Saturday, October 22, 2011

Tribal Instinct

It's fairly disgusting, to say the very least, to visualize, or to witness at second-hand through video clips played on television and the Internet, the actions of an enraged, unruly, psychotic mob as they succumb to a primitive urge to wreak damage on the body of a dead person. That dead person might have been a truly abominable monster while alive, but now dead, beating the object that was once alive is not only enormously futile, but it is also horribly, gruesomely, disgusting.

This is what human beings can descend to, when their humanity sits wedged tightly between primitive tribal hatred extended to all those who belong to other tribes, and a too-briefly meagre introduction to enlightened civilization. We betray, at such moments, the very shallow depths of our better selves. If not our 'better selves', than at the very least, our ability to be rational, intelligent human beings, rather than indulge in the alter-personas of ignorant brutality.

No one outside Moammar Gadhaffi's own Bedouin-originated tribe can believe that he was a decent human being. For all the good that he managed, between spates of insanity, to do for Libya in extending educational opportunities and life expectancy as a result of higher personal earnings potentials thanks to investment enabled through oil revenues, he was a monster of aggravated proportions in his incendiary hatred of those who did not share his perception of politics, society, religion.

He was directly responsible for the violent, untimely deaths of thousands of people. The atrocities he planned, encouraged, financed, was involved with, left the survivors bereft of pleasure in what remained of their lives. His demented threats and treaties with other megalomaniac tyrannical rulers, his stock-piling of advanced weaponry, his attempts to attain a nuclear arsenal all moved the world closer to catastrophic danger.
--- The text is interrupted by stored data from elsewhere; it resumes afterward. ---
{"formula": "SiHI3 adsorbed on Ni-terminated δ-Ni2Si(100) (axes b < a < c)", "xc": "r2SCAN+rVV10//rev-vdW-DF2", "remark": "the same calculation in rev-vdW-DF2 missed its lab check; some starts fell apart, so it may be short-lived", "adsorption energy (negative values indicate binding) [eV]": -2.61, "formation energy relative to HI(g), SiH4(g) and H2(g) [eV]": -4.71}
{"formula": "ZrCl4 adsorbed on bare Ge(100), with buckled dimers (p(2×2))", "case": "coverage 0.78 per nm², intact", "xc": "HSE06-D3//r2SCAN+rVV10", "remark": "the same calculation in r2SCAN+rVV10 missed its lab check", "E_ads (negative for stable adsorption) [eV]": -1.49}
{"formula": "adsorbed O3 on β-Si3N4(0001) with surface densities of 6.0 nm⁻² NH2 and 6.0 nm⁻² NH", "case": "coverage 0.67 per nm², intact", "xc": "HSE06-D3//r2SCAN+rVV10", "remark": "not checked against measurements; the program warned about an electronic state; the gap nearly closes, so it's sensitive to the cell and method; at best metastable, as a reacted form is lower in r2SCAN+rVV10", "E_ads (negative for stable adsorption) [eV]": -0.18}
{"formula": "clean α-Al2O3(0001) with an adsorbed Cl atom", "case": "coverage 0.73 per nm²", "xc": "r2SCAN+rVV10", "remark": "not checked against measurements; the gap nearly closes, so it's sensitive to the cell and method", "E_ads (negative for stable adsorption) [eV]": -1.90, "adsorption energy relative to ½ Cl2 [eV]": -0.59}
{"formula": "SiH4 adsorbed on an α-cristobalite SiO2(101) slab carrying 4.9 Cl per nm²", "case": "coverage 0.61 per nm², intact", "xc": "RPA@PBEsol//r2SCAN+rVV10", "remark": "not checked against measurements", "E_ads (negative for stable adsorption) [eV]": -0.15}
{"formula": "PhSH adsorbed on diamond(100)-(2×1), with one H on each dimer atom", "case": "coverage 0.99 per nm², intact", "xc": "HSE06-D3//r2SCAN+rVV10", "remark": "not checked against measurements", "E_ads (negative for stable adsorption) [eV]": -0.56}
{"formula": "HF adsorbed on Si(100)-(2×1) with one NH2 and one H per dimer, all NH2 on the same side of the row", "case": "coverage 0.85 per nm², intact", "xc": "r2SCAN+rVV10", "remark": "not checked against measurements", "E_ads (negative for stable adsorption) [eV]": -0.79}
{"formula": "H2 on Mo(110) with 2.7 preadsorbed CH2CHCH2 per nm²", "case": "1.12 nm² cell", "xc": "RPBE//rev-vdW-DF2", "remark": "the same calculation in rev-vdW-DF2 missed its lab check on clean surfaces", "adsorption energy (negative values indicate binding) [eV]": -0.17}
{"formula": "SiCl3CH3 adsorbed on the Si-terminated (10-11) surface of hexagonal MoSi2", "xc": "optB88-vdW//rev-vdW-DF2", "remark": "the same calculation in rev-vdW-DF2 missed its lab check", "adsorption energy (negative values indicate binding) [eV]": -0.58, "formation energy relative to CH4(g), SiH4(g), HCl(g) and H2(g) [eV]": -3.04}
{"formula": "CHCOH* on Ni(111)", "xc": "rev-vdW-DF2", "remark": "this method missed its lab check", "adsorption energy (negative values indicate binding) [eV]": -3.28, "formation energy relative to CH4(g), H2O(g) and H2(g) [eV]": 2.22}
{"formula": "NH on the bare (101) surface of anatase TiO2", "case": "coverage 0.86 per nm², intact", "xc": "r2SCAN+rVV10", "remark": "not checked against measurements; a bond of the surface opens", "E_ads (negative for stable adsorption) [eV]": -1.84}
{"formula": "NH3 adsorbed on Ru(0001), with a full layer of H in fcc hollows", "case": "coverage 0.99 per nm², intact", "xc": "RPA@PBEsol//r2SCAN+rVV10", "remark": "not checked against measurements", "E_ads (negative for stable adsorption) [eV]": -0.20}
{"formula": "TaF5 on unpassivated TiN(100)", "case": "coverage 0.86 per nm², intact", "xc": "r2SCAN+rVV10", "remark": "this method missed its lab check; counts from the monomer, though the vapour can be largely dimers", "E_ads (negative for stable adsorption) [eV]": -3.86}
{"formula": "CoCp2 adsorbed on a free monolayer of MoS2", "case": "coverage 0.72 per nm², intact", "xc": "rev-vdW-DF2//r2SCAN+rVV10", "remark": "not checked against measurements; the gap nearly closes, so it's sensitive to the cell and method", "E_ads (negative for stable adsorption) [eV]": -0.74}
{"formula": "Al(N(CH3)2)2(acac) adsorbed on Al-terminated RuAl(100)", "case": "acac: acetylacetonate", "xc": "rev-vdW-DF2", "remark": "this method missed its lab check", "adsorption energy (negative values indicate binding) [eV]": -3.39, "reaction energy of formation from solid aluminum and the gases CH4, H2O, NH3 and H2 [eV]": 3.41}
{"formula": "Ni(iPr-dad)2 adsorbed on Si-terminated NiSi2(111)", "case": "iPr-dad: 1,4-diisopropyl-1,4-diazabutadiene", "xc": "RPBE//rev-vdW-DF2", "remark": "the same calculation in rev-vdW-DF2 missed its lab check", "adsorption energy (negative values indicate binding) [eV]": 0.45, "formation energy w.r.t. Ni(s) + CH4(g) + NH3(g) + H2(g) [eV]": 19.95}
{"formula": "SiCl4 adsorbed on fluorinated monoclinic HfO2(-111), with 18.3 F per nm²", "case": "coverage 0.76 per nm², intact", "xc": "ωB97M-V//r2SCAN+rVV10", "remark": "not checked against measurements; the surface is metastable, as it has a lower form", "E_ads (negative for stable adsorption) [eV]": -0.50}
{"formula": "CHCF adsorbed on Ir(111)", "xc": "rev-vdW-DF2", "remark": "this method missed its lab check", "adsorption energy (negative values indicate binding) [eV]": -3.73, "formation energy relative to CH4(g), HF(g) and H2(g) [eV]": 2.20}
{"formula": "MoF6 adsorbed on 4H-SiC(0001) with monolayer H termination of the top Si atoms", "case": "coverage 1.02 per nm², intact", "xc": "RPBE-D3//r2SCAN+rVV10", "remark": "not checked against measurements; the gap nearly closes, so it's sensitive to the cell and method", "E_ads (negative for stable adsorption) [eV]": -0.26}
{"formula": "pyridine adsorbed on hydroxylated wurtzite ZnO(0001), with 5.6 bridging OH per nm²", "case": "coverage 0.92 per nm², intact", "xc": "rev-vdW-DF2//r2SCAN+rVV10", "remark": "not checked against measurements; the slab has an unscreened polarization field; a bond of the surface opens", "E_ads (negative for stable adsorption) [eV]": -0.72}
{"formula": "atomic F adsorbed on Si-terminated MnP-type RhSi(011) (axes b < a < c)", "xc": "RPBE//rev-vdW-DF2", "remark": "the same calculation in rev-vdW-DF2 missed its lab check", "adsorption energy (negative values indicate binding) [eV]": -5.09, "formation energy with HF(g) and H2(g) as reference states [eV]": -1.41}
{"formula": "WF6 on the fluorinated rutile SnO2(110) surface carrying 4.7 terminal and 4.7 bridging F atoms per nm²", "case": "coverage 0.78 per nm², intact", "xc": "HSE06-D3//r2SCAN+rVV10", "remark": "not checked against measurements; depends on the slab's thickness", "E_ads (negative for stable adsorption) [eV]": -0.41}
{"formula": "AlHF2 adsorbed on Al/Ir-terminated IrAl(110)", "xc": "rev-vdW-DF2", "remark": "this method missed its lab check; a bond is so stretched that an adsorbate may be little more than its pieces", "adsorption energy (negative values indicate binding) [eV]": -3.04, "E_form (ref. Al(s), HF(g), H2(g)) [eV]": -5.25}
{"formula": "N(CH3)3 adsorbed on the Al-terminated Al3Ti(110) surface", "xc": "r2SCAN+rVV10//rev-vdW-DF2", "remark": "the same calculation in rev-vdW-DF2 missed its lab check", "adsorption energy (negative values indicate binding) [eV]": -1.13, "formation energy relative to CH4(g), NH3(g) and H2(g) [eV]": 1.83}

He's gone, and the world will be a better place for it. It is disgusting that he was brutalized upon capture, a fearful broken husk of a human being. It is far more disgusting that after his execution his corpse, a symbol of oppression to those who surrounded it, indulged in inflicting blows upon it. That a crowd delirious with rage plucked, pulled at him, dragged him about by his hair, slammed fists into his unresisting body before death is a sad testament to inhumanity.

If there is any purpose in condemning them it is for their lack of emotional restraint, but then, their burden was a heavy one, and their relief has lightened it. If it is a crime against human laws to have executed the man, then it must too be such a crime to have extinguished the lives of Osama bin Laden and Anwar al-Awlaki, two other notable enemies of life and freedom.

The world is somehow lighter, fairer, has more hope for the future with the deaths of these three. If we could obliterate other key figures busy in conspiring to bring atrocities to the world, other enemies of humanity and justness, we could further make the world an even better place. Irrespective of how they are dispatched.

And then, perhaps, proceed to wean tribal instincts out of those still practising those unfortunate traditions.